The other day Gini Dietrich was wondering if more harm than good is done when writers regurgitate someone’s latest failings in the realm of public relations in general and social media public relations specifically.

I’m going to come down very much in the “harm” column on this topic. There are lessons to be learned by looking at someone’s failures (mostly by the person that failed assuming they’re not a massively un-self-aware sociopath) but more often than not the posts, columns and other diatribes that result from a public misstep aren’t so much about those lessons and more about one or more of three other topics:

  1. How someone as wise as the writer would never do such a thing. Because the assumption always is that the writer believes they hold the keys to true wisdom and would never in a thousand years be guilty of accidentally CCing a press list on an internal email, of advising the client to create a commercial that is blatantly offensive to motherhood or managing a Facebook page in such a closed manner. These assumptions are, of course, naive since we all make mistakes, have lapses in judgement or otherwise slip up.
  2. How if only the company had read their book/blog post from 2009 this never would have happened. There’s more than a little hubris behind this particular focus and, again, is designed mainly to make the writer appear to be all-knowing and someone who can lead the injured company back to the arms of a public that feels scorned.
  3. How the failure represents a failure to “listen.” I’m fairly certain that in what’s now 2012 very few companies – particularly not those of any size – actually need to be convinced to have a conversation monitoring program in place. So I’d hazard a guess that “listening” isn’t the problem. It’s the next step of acting on what has been heard that sometimes trips companies up. Even then it’s not tone deafness that’s usually behind the fact that a company isn’t immediately rushing to fix the relationship, it’s that there likely other, more pressing reasons for *not* doing exactly what the angry mob wants done. But that doesn’t make for such emotional headlines and feelings of self-righteousness.

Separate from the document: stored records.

Computed values

Q: What does r2SCAN+rVV10 give for NbReO4Br4 (No. 5)?
A: The density is 4.89 g/cm^3, the energy relative to the most stable decomposition products is 37 meV atom⁻¹ and the cohesive energy is 4.68 eV/atom.

Task: estimate the r2SCAN+U result for Fe3O2F5 (Cmmm).
Answer: E_form -2.24 eV/atom

Task: estimate the r2SCAN meta-GGA result for Na5Ag2F8 (No. 65).
Answer: density 3.95 g/cm^3, cohesive energy 3.59 eV/atom and total DOS at the Fermi energy 0.05 per eV per atom

Q: What does r2SCAN meta-GGA give for Y2O2S (P63/mmc)?
A: The E_form is -3.50 eV/atom.

Task: estimate the DFT (PBE) result for Ta4Os2B3 (No. 63).
Answer: mean atomic volume 12.8 Å³ per atom

Task: estimate the HSE06 hybrid DFT result for CsRbPa2Se6 (No. 38).
Answer: theoretical minimum direct band gap 2.03 eV

Q: What does DFT (PBE) give for PdGa (No. 198)?
A: The shear modulus is 50.9 GPa and the Young's modulus (Y) is 135 GPa.

Task: estimate the HSE06 hybrid DFT result for Th(SO4)(TeO3) (No. 14).
Answer: theoretical band gap 5.84 eV

Q: What does HSE06 hybrid DFT give for Ca2MgSi2O7 (P-1)?
A: The magnetic moment per atom is 0.00 μB per atom.

Q: What does r2SCAN meta-GGA give for Fe3Pd (No. 166)?
A: The maximum local moment m_max is 3.01 μ_B, the saturation magnetisation μ_0M_s is 2.04 T, the unsigned degree of spin polarisation at EF is 47 % and the magnetic energy difference ΔE = E_other − EFM (lowest-energy other order) is 168 meV per magnetic atom.

Task: estimate the r2SCAN+U result for Ba2NiF6 (No. 139).
Answer: density 5.54 g/cm^3 and energy relative to the most stable decomposition products 0 meV atom⁻¹

Q: What does r2SCAN+rVV10 give for NaZrSe2 (No. 166)?
A: The density is 5.09 g/cm^3, the energy relative to the most stable decomposition products is 15 meV atom⁻¹, the cohesive energy is 4.67 eV/atom and the total DOS at the Fermi energy is 0.41 per eV per atom.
Calculated properties

DFT (r2SCAN) predicts that interstitially incorporated C close to where the SiO2 film meets the 4H-SiC(11-20) substrate (0.9 Å into the 4H-SiC from interface 1, bonded to 1 C + 2 Si at charge +2, bonded to 1 C + 3 Si at charge -2) (remark: one site in one model; a lower state of another sort isn't counted; the defect moves or rebonds away from this site; not converged with the cell's size; the same calculation in HSE06 missed its lab check) has an effective correlation energy U_eff at charge state -1 of 0.00 eV. HSE06 (relaxed in HSE06) gives O interstitial defect in a low-density amorphous InGaZnO4 network (5.24 g cm⁻³) (site with a peroxide configuration at q = 0, O–Ga and O–Zn bonds of 1.89 and 2.11 Å on one O and 1.93 and 2.18 Å on the other, respectively) (remark: a learned potential made the glass; not checked against measurements, and a related check on crystals missed; one site in one model; a lower form of another sort isn't counted) an effective Hubbard correlation energy U of the defect of -1.62 eV.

Calculated properties

Task: estimate the r²SCAN+D3(BJ) result for a neutral tellurium vacancy (site 4 of 4) in tungsten molybdenum telluride WMoTe₄ (space group P2₁/m, #11) (24 atoms per supercell, pure elements as reference) (remark: doubtful: it includes the strain energy of another functional's geometry).
Answer: formation energy 2.1 eV

Q: What does r2SCAN give for a neutral oxygen vacancy (site 4 of 4) in magnesium zinc oxide MgZn₂O₃ (space group Pmm2, #25) (24 atoms per supercell, pure elements as reference)?
A: The formation energy is 5.2 eV.

Task: estimate the rVV10 result for a neutral selenium vacancy (site 3 of 3) in HfSSe (space group Cm, #8) (27 atoms per supercell, pure elements as reference) (remark: doubtful: it includes the strain energy of another functional's geometry).
Answer: formation energy 3.3 eV

Q: What does LDA give for a neutral O vacancy in BNbO4 (space group I41/amd) (36-atom cell, from the pure elements)?
A: The formation energy is 5.8 eV.

Q: What does r²SCAN+D4 give for a neutral oxygen vacancy in Ca₄PBiO (space group I4mm, #107) (35 atoms per supercell, pure elements as reference) (remark: doubtful: it includes the strain energy of another functional's geometry)?
A: The formation energy is 7.0 eV.

Q: What does PBE give for a neutral Ni vacancy in Ru2RhNiAl4 (space group R-3m) (32-atom cell, from the pure elements)?
A: The formation energy is 2.1 eV.

Task: estimate the PBE result for a neutral nitrogen vacancy (next to 4 Ti and 2 Zr) in zirconium titanium nitride Zr₃Ti₅N₄ (space group Amm2, #38) (24 atoms per supercell, pure elements as reference) (remark: doubtful: it includes the strain energy of another functional's geometry).
Answer: formation energy 4.4 eV

Task: estimate the PET-OMAD-S (machine-learned potential) result for a neutral native tin interstitial in Si₂GeSn (space group P4̄m2, #115) (+2% biaxial (001) strain, 32-atom supercell, elemental reference states).
Answer: formation energy 2.5 eV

I will admit to writing some blog posts that are based on some sort of failing in the social media or PR worlds. But I hope that those posts come across as taking a broader view and offering more universal and constructive advice as opposed to just gleefully pouring salt on an open wound. I’d rather stay silent on an issue than come across as simply mean, largely because should I be the one behind the next foul-up I don’t want people edging their way toward the front with stones in hand, ready to strike. But that’s just me.

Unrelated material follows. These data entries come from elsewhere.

Calculated properties

[PBE0-D3(BJ)] gaseous ZnMe: Zn-C distance (centre to ligand) = 2.005 Å, intrinsic atomic orbital charge on the central Zn = 0.57 e, Bader charge on the central Zn = 0.32 e
[transition-state theory on HSE06-D3(BJ)//r2SCAN+rVV10] a-SiO2 slab with 4.1 surface OH per nm², reaction [C4H12NSi]* + Ru(PhEt)(Et-chd) → [C4H12NSi]Ru(PhEt)* + Et-chd (Ru(PhEt)(Et-chd) = (1-ethyl-1,4-cyclohexadiene)(ethylbenzene)ruthenium) at a full inhibitor layer of bis(dimethylamino)dimethylsilane (bound by SiMe2(NMe2)2 + H* → SiC4H12N* + C2H7N; 2.1 per nm²), less one molecule per cell,, 1.45 nm² supercell, gas pressure 10 Pa (remark: not checked against measurements; a spectator ligand has slipped on or left its metal; from a constrained structure, not a true saddle; one patch of a glass that a learned potential made; the reference layer relaxed to a lower form; the slab has a lower form; the true top may be higher; with estimated vibrations): log10 of the net rate per site in s⁻¹, ignoring competing reactions (150 °C) = -34.4, log10 of the net rate per site in s⁻¹, ignoring competing reactions (250 °C) = -28.3, log10 of the net rate per site in s⁻¹, ignoring competing reactions (350 °C) = -24.1
[rev-vdW-DF2//r2SCAN+rVV10] clean Ru(0001), reaction TiCl4 → TiCl3* + Cl* at a full inhibitor layer of acetylacetone (enol) (bound by Hacac → C5H7O2* + ½ H2; 2.5 per nm²), slab cell with a surface area of 1.57 nm² (remark: not checked against measurements; from a constrained structure, not a true saddle; other bonds change too; the inhibitors move aside, over an unknown barrier; the top may be a constrained point on the way into the layer): transition-state energy (relative to the separated reactants) = -0.37 eV, shift of the transition-state energy by the inhibitor (inhibited less uninhibited surface, each at its best site) = 2.40 eV
[BEEF-vdW on rescaled rev-vdW-DF2 geometries] molybdenum substituting for a single silicon atom 3.1 Å beneath the nickel-terminated (100) surface of delta-Ni2Si, unit cell with b < a < c (remark: the same calculation in rev-vdW-DF2 missed its lab check on pure metals; reference state: metastable, as a structure with a displaced host atom lies lower): segregation energy (from the like site 3.5 Å deep, negative if this site is favored) = 0.05 eV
r2SCAN gives Ba3Ga2(HPO3)6 (space group R-3) a 5p orbital population per Ba atom (occupied states) of 6.0, a VBM-referenced center of mass of the occupied Ba 5p partial DOS of -9.89 eV, a 4s orbital population per Ga atom (occupied states) of 0.5, a VBM-referenced center of mass of the occupied Ga 4s partial DOS of -7.38 eV, a 4p orbital population per Ga atom (occupied states) of 0.8 and a VBM-referenced center of mass of the occupied Ga 4p partial DOS of -5.14 eV.

r2SCAN shifted to the HSE06 gap gives In2AlCrSe6 (space group C2/c) a calculated excess of the optical onset over the energy gap of 0.18 eV, an energy at which direct absorption first reaches 10 per micrometre of 1.99 eV, a direct optical absorption coefficient α at λ = 589 nm of 11 per μm and a η_max of an ideal 0.5 μm thick solar cell (direct transitions only) of 27.2 %.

I’m all for open minds and discussions of the issues around what happened. We all learn from our own mistakes as well as those of others. But too often these conversations devolve into “well they made a mistake because they’re not as smart as I am” territory and the overall topic is not well served when things veer into that territory.

1 Comment

  1. Yep – we agree. The echo chamber around laughing at the missteps of others is terrible. It has always happened, but it’s amplified on the social networks. But…I guess we can’t change human nature, can we?